Here is a video of the results of this walkthrough in action, mainly showing the produced output from a short script being mapped to the display:

Demo of the arcan-streamdeck driver connected to a sample application

The (low level) repository can be found here: https://github.com/letoram/arcan-devices

There is also a high level tool that has been added to Durden(streamdeck) for these kinds of displays. It uses the same low level code, communication and setup as we will go through here. The rest of this tool is a bit more complicated, but for good reason; it can handle multiple devices of different display sizes and cell dimensions; it exposes dynamic WM state and live contents preview; titlebar decoration buttons; client announced icon bindings; and a ton of other features. It can basically be used as a very competent accessibility tool.

This video shows that tool in more real action:

Demo of the ‘streamdeck’ tool in Durden connected to the ‘arcan-streamdeck’ driver

Note how the buttons relayout based on the window that gets selected. The titlebar decoration buttons gets moved to the display, and if the client that is tied to the selected window announces any custom key inputs, those are added to the list as well. Window contents and workspace previews also gets real-time mapped to the display and can be used for window selection.

We will skip the build system and USB/reversing specific part, but basically each button is updated by sending a chunked raw bitmap image with a header that specifies button index and chunk, and inputs are received as reports with a byte per designated key.

For the Arcan side, we need both the low-level code that maps to the device, and a high-level script that defines the client behaviour. In this article, we will jump between the two as needed. The low-level parts will be prefixed with “Client-side” and the high-level with “Server-side”.

(Client-side) We start with the normal connection dance:

struct arcan_shmif_cont C = arcan_shmif_open(
    SEGID_ENCODER, SHMIF_ACQUIRE_FATALFAIL, NULL);
hid_device* deck_device = hid_open(0x0fd9, 0x0060, NULL);

Note the SEGID_ENCODER type. This tells the server side that the client wants to receive audio/video data rather than to provide it. Just building and running this would yield complaints that hey, it couldn’t connect anywhere. Even if the ARCAN_CONNPATH environment variable would point to a valid connection point, it is very likely that the listener on the other end rejects attempts at creating an encoder.

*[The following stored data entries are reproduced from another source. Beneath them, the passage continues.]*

Estimated by a model fitted to DFT

[ML-predicted r2SCAN] ZrO2 in P42/nmc, Sn migration by the interstitial mechanism, tetragonal, charge +4: migration barrier = 2.7 eV
[estimated r2SCAN] hexagonal beryllium monoxide in P63mc, vanadium hopping between interstitial positions, wurtzite, q=+2: migration barrier = 2.09 eV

Approximate values: calculated results with some random noise added.

With approximate DFT-r2SCAN, the barrier to long-range migration in three dimensions for diffusion of the P_N-V_N complex in wurtzite gallium nitride (charge state +1) is 4.60 eV.
For an interfacial B_Ge or B_Si defect in the Si0.75Ge0.25/Si(001) heterostructure (2D concentration of 1.69×10¹⁴ atoms per cm²) (remark: the alloy is an ordered stand-in), approximate DFT-HSE06 gives the energy to move the dopant from the silicon interior to the Si0.75Ge0.25 interior as about -0.2 eV.
The table lists the approximate DFT-r2SCAN interface segregation energy with respect to a bulk-like site in InAs for H_i at the InAs/GaSb(001) heterointerface (2D concentration of 1.33×10¹⁴ atoms per cm²) as 0.0 eV.
The table lists the approximate DFT-HSE06 metastable E_CBM - E(0/-1) for a pair made of a barium dopant on a hafnium site and interstitial lithium in monoclinic hafnium oxide (P2_1/c) as about 4.6 eV.
Our approximate r2SCAN+rVV10 with HSE06 band edges estimate of the band offset CBM(MoSi2N4) − CBM(GeS) for MoSi2N4 on GeS is about -0.34 eV.
The table lists the approximate r2SCAN+rVV10 with HSE06 band edges band offset VBM(In2Se3-tet) − VBM(AlOCl) for an AlOCl/In2Se3-tet van der Waals heterostructure (remark: this method failed a lab check: barrier for holes) as 3.9 eV.
Within the approximate HSE06 (Ansatz, unrelaxed, k points: 2) approximation, the electron SBH shift for the B-on-Si defect in atomic layer 3 (site 2, next to 4 Si atoms) of the Si/amorphous Ti0.50Si0.50 junction, sample 16 takes the value 0.43 eV.
For a system consisting of Si on Ga's site next to Si on Ga's site in zinc-blende GaAs (F-43m) (remark: at or just beyond a band edge in HSE06), the approximate DFT-HSE06 E_CBM - E(+2/+1) is about -0.1 eV.
Evaluating the E(+2/+1) - E_VBM for a pair made of a lithium dopant on a gallium site and a tin dopant on a gallium site in β-gallium oxide with approximate PBE0 gives 1.58 eV.
As for As on Si's site next to F on C's site in 4H-SiC (P63mc), the binding energy of the complex for Fermi energy at the conduction band edge (positive if bound) with approximate DFT-HSE06 comes out at 2.7 eV.

Surrogate-model predictions

## h-boron nitride, complex of B-site Y and a missing N atom
estimated hybrid DFT (HSE06) results
remark: shallow levels aren't counted
trap level E_t − E_v (+/0): 2.89 eV

## α-Al2O3 (R-3c), O on Al's site next to P on O's site
ML-predicted hybrid DFT (HSE06) results
remark: shallow levels aren't counted
trap level E_t − E_v (-/2-): 4.5 eV

## monoclinic ZrO2 (P21/c), N on O's site next to interstitial O
surrogate hybrid DFT (HSE06) results
remark: shallow levels aren't counted
trap level E_t − E_v (-/3-): 2.89 eV

## zircon (ZrSiO4), complex of Zr-site P and Zr-site Y
estimated hybrid DFT (HSE06) results
remark: shallow levels aren't counted
trap level E_t − E_v (0/2-): 4.89 eV

## α-quartz GeO2 (P3121), Li on Ge's site next to Ta on Ge's site
ML-estimated hybrid DFT (HSE06) results
remark: shallow levels aren't counted
trap level E_t − E_v (0/-): 2.68 eV

## wurtzite AlN (P63mc), Re on Al's site next to Sr on Al's site
ML-hybrid DFT (HSE06) results
remark: shallow levels aren't counted
trap level E_t − E_v (0/-): 3.82 eV

## zinc blende indium phosphide, complex of In-site Mg and In-site Na
ML-predicted hybrid DFT (HSE06) results
remark: shallow levels aren't counted
trap level E_t − E_v (-/2-): 0.49 eV

## α-quartz silica (P3221), complex of Si-site P and O-site Se
ML-hybrid DFT (HSE06) results
remark: shallow levels aren't counted
trap level E_t − E_v (+/-): 5.51 eV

To remedy this, we need to specify the high-level reaction. Normally, we can write or modify an Arcan appl specifically for this, but this time we will use another nifty engine feature, and that is ‘hook scripts’.

Hook scripts are generic scripts that can be user-enabled, regardless of the appl:

arcan -H "hooks/streamdeck.lua" /path/to/my/appl

This would prompt the engine to first start the application as normal, but when it has finished executing the entry point, the hook script will be loaded. These scripts are located in the ‘system-scripts’ namespace, defaulting to /usr/share/arcan/scripts and redirectable via the ARCAN_SCRIPTPATH environment variable.

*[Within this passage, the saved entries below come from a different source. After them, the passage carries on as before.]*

Machine-learning estimates, not calculations

Q: What does surrogate HSE06 give for the nearest-neighbour pair of Sc at a site normally held by C and substitutional Se on the Si site in 4H-SiC?
A: The neutral-state association energy is 2.44 eV.

Q: What does ML-estimated HSE06 give for F at a site normally held by O directly beside Ga at an interstitial site in monoclinic Ga2O3?
A: The neutral binding energy is 0.32 eV.

Q: What does ML-estimated HSE06 give for the Ga monovacancy adjacent to the Ba_Ga substitutional defect in ZB GaAs?
A: The binding energy (positive if they attract) (Ba_Ga(-1) + v_Ga(-3) → Ba_Ga–v_Ga(-4)) is -0.13 eV.

Q: What does ML-estimated HSE06 give for Al on Hf's site next to Fe on Hf's site in monoclinic HfO2 [P21/c]?
A: The binding energy (positive if they attract) (Al_Hf(-1) + Fe_Hf(-1) → Al_Hf–Fe_Hf(-2)) is -0.06 eV.

Task: estimate the ML-estimated HSE06 result for the Au_Si-Zn_Si pair in silicon.
Answer: energy lowering upon pairing, Au_Si(0) + Zn_Si(0) → Au_Si–Zn_Si(0) 1.68 eV

Q: What does surrogate HSE06 give for the Al_O-Mn_Al pair in rhombohedral LaAlO3?
A: The stabilization energy of the pair in Al_O(+5) + Mn_Al(+2) → Al_O–Mn_Al(+7) is -0.58 eV.

Task: estimate the ML-HSE06 result for one Hf atom in place of a host Ga atom and O occupying one N site side by side in wurtzite GaN.
Answer: binding energy (positive if they attract) (Hf_Ga(+1) + O_N(+1) + 2 e⁻ → Hf_Ga–O_N(0)) -0.25 eV

Q: What does ML-predicted HSE06 give for a complex of the O vacancy and an extra, interstitial Cr atom in wurtzite BeO [P63mc]?
A: The fixed-charge binding energy for v_O(+2) + Cr_i(+3) → v_O–Cr_i(+5) is -2.7 eV.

Machine-learning estimates, not calculations

Calculations on an extra Fe atom between lattice sites immediately neighbouring the Ta_Hf substitutional defect in HfO2 in Pca21 with ML-predicted HSE06 yield a binding energy for Ta_Hf(+1) + Fe_i(+4) → Ta_Hf–Fe_i(+5) of -0.48 eV.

Approximate values: calculated results with some random noise added.

The approximate r2SCAN number for the lowest energy found at a separation of 3.85 Å relative to the nearest-neighbor pair (charge state +2) of a Zr atom occupying an Al lattice site adjacent to a Ge atom occupying an Al lattice site in alpha-Al2O3 is -0.03 eV.
If approximate r2SCAN+rVV10 with HSE06 band edges is used for a vertical BiTeCl/WSe2 heterostructure of monolayers (remark: unreliable, as it has next to no gap), the resulting band offset CBM(BiTeCl) − CBM(WSe2) is about -2.06 eV.
Property: binding energy (N_O•••• + Nb_Hf• → (N_O–Nb_Hf)•••••, positive means attraction); system: N on O's site next to Nb on Hf's site in monoclinic HfO2 (P21/c); approximate r2SCAN value: -0.89 eV.
Checked the approximate PBE0 E(2-/-) - E_VBM for a F atom occupying an O lattice site adjacent to a F atom occupying an O lattice site in zircon-type ZrSiO4 (remark: the host may rearrange around F_O–F_O(-1)) and got 6.94 eV.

(Server-side) The skeleton of our hook script (stremdeck.lua) will start like this:

local function open_streamdeck_cp(name)
    local maxw = 72 * 5
    local maxh = 72 * 3
    target_alloc(name, maxw, maxh,
        function(source, status)
            if status.kind == "terminated" then
                delete_image(source)
                open_streamdeck_cp(name)
            end
        end
    )
end

open_streamdeck_cp("streamdeck")

This reads as:

  1. Open a connection point called streamdeck, tied to a (72 * 5), (72 * 3)’ buffer
  2. When that connection terminates, re-open the connection point

Had the “open_streamdeck_cp” call been moved to the state where status.kind == “connected”, multiple clients would be allowed to hook up and receive data over this connection point. This time, we enforce a single active client at a time – but the trick of forcing manual reactivation of a connection point makes it trivial to rate-limit connections and prevent clients from causing stalls or staging denial-of-service like attacks.

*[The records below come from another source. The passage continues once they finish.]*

Machine-learning estimates, not calculations

| compound | method | remark | work of separation (WoS) [J m-2] |
|---|---|---|---|
| cubic Mo₃Ge(100) on top of rhombohedral Sb₂TeSe₂(0001) | surrogate r2SCAN+rVV10 | this method failed a lab check: work of separation | 2.27 |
Estimated by a model fitted to DFT

| crystal | symmetry | case | method | remark | ε(3+/4+) − Ev [eV] |
|---|---|---|---|---|---|
| monoclinic ordered Hf0.5Zr0.5O2 | Pc, no. 7 | Be_{Zr}-Re_{Zr} associate, atomically ordered alloy | ML-HSE | shallow levels aren't counted | 0.43 |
Estimated by a model fitted to DFT

Task: estimate the ML-HSE06 result for germanium migration by the interstitial mechanism in CaF2 (space group Fm-3m) (fluorite-type, charge 0).
Answer: diffusion barrier 0.72 eV

Task: estimate the ML-r2SCAN result for Zr migration by the vacancy mechanism in ZnS (space group F-43m) (zinc-blende, on Zn's site, paired with a vacancy of Zn, charge 0).
Answer: migration barrier 1.68 eV

Q: What does ML-predicted r2SCAN give for migration of interstitial Mn in YOF (space group R-3m) (rhombohedral, charge 0)?
A: The kinetic barrier to long-range diffusion is 1.71 eV.

Task: estimate the ML-estimated r2SCAN result for N interstitial with charge +2 in GeO2 (rutile).
Answer: migration barrier 1.08 eV

Q: What does ML-r2SCAN give for W substituting Sc and migrating via a Sc vacancy with charge 0 in Sc2O3 (bixbyite)?
A: The energy barrier for diffusion (excluding formation) is 3.35 eV.

Task: estimate the surrogate r2SCAN result for O_C + V_C complex [0] in SiC (3C).
Answer: kinetic barrier to long-range diffusion 4.02 eV

Task: estimate the ML-estimated r2SCAN result for Ta_B–V_B pair, q = +2 in zinc-blende BAs.
Answer: migration barrier 3.85 eV

Q: What does surrogate r2SCAN give for Cr_int in charge state +3 in SnO (tetragonal)?
A: The rate-limiting migration barrier is 1.06 eV.

Q: What does estimated r2SCAN give for the P_Rh-V_Rh pair in Rh (space group Fm-3m) (fcc)?
A: The migration barrier is 1.19 eV.

Q: What does ML-r2SCAN give for As migration by the interstitial mechanism in HfSiO4 (space group I41/amd) (zircon-type, charge +5)?
A: The long-range migration barrier is 1.52 eV.

Task: estimate the ML-estimated HSE06 result for interstitial iron diffusion in SiO2 (space group P3221) (α-quartz, charge +3).
Answer: migration energy 0.24 eV

Task: estimate the ML-predicted r2SCAN result for interstitial Te in charge state +2 in SrTiO3 (space group I4/mcm) (tetragonal).
Answer: migration barrier 1.22 eV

The code above still behaves like ‘normal’ clients, even though this client wants to be fed video. Running everything and stitching together like this:

ARCAN_SCRIPTPATH=. arcan -H "streamdeck.lua" console &
git clone https://github.com/letoram/arcan-devices
cd arcan-devices/streamdeck ; meson build ; cd build ; ninja
ARCAN_CONNPATH=streamdeck ./arcan-streamdeck

would still yield nothing of interest. We need to tell the engine what to forward to the client, and how. No external client is permitted to have a working primary segment acting as an encoder for security (confidentiality) reasons, as there is no visual identity for a user to make an informed judgement about what to forward to any specific client. The exception has traditionally been the ‘encode’ frameserver, as that is spawned from the server side where the chain of trust would remain intact. Even then, it is the server side (through the window manager) that specifies what an encoder gets to see.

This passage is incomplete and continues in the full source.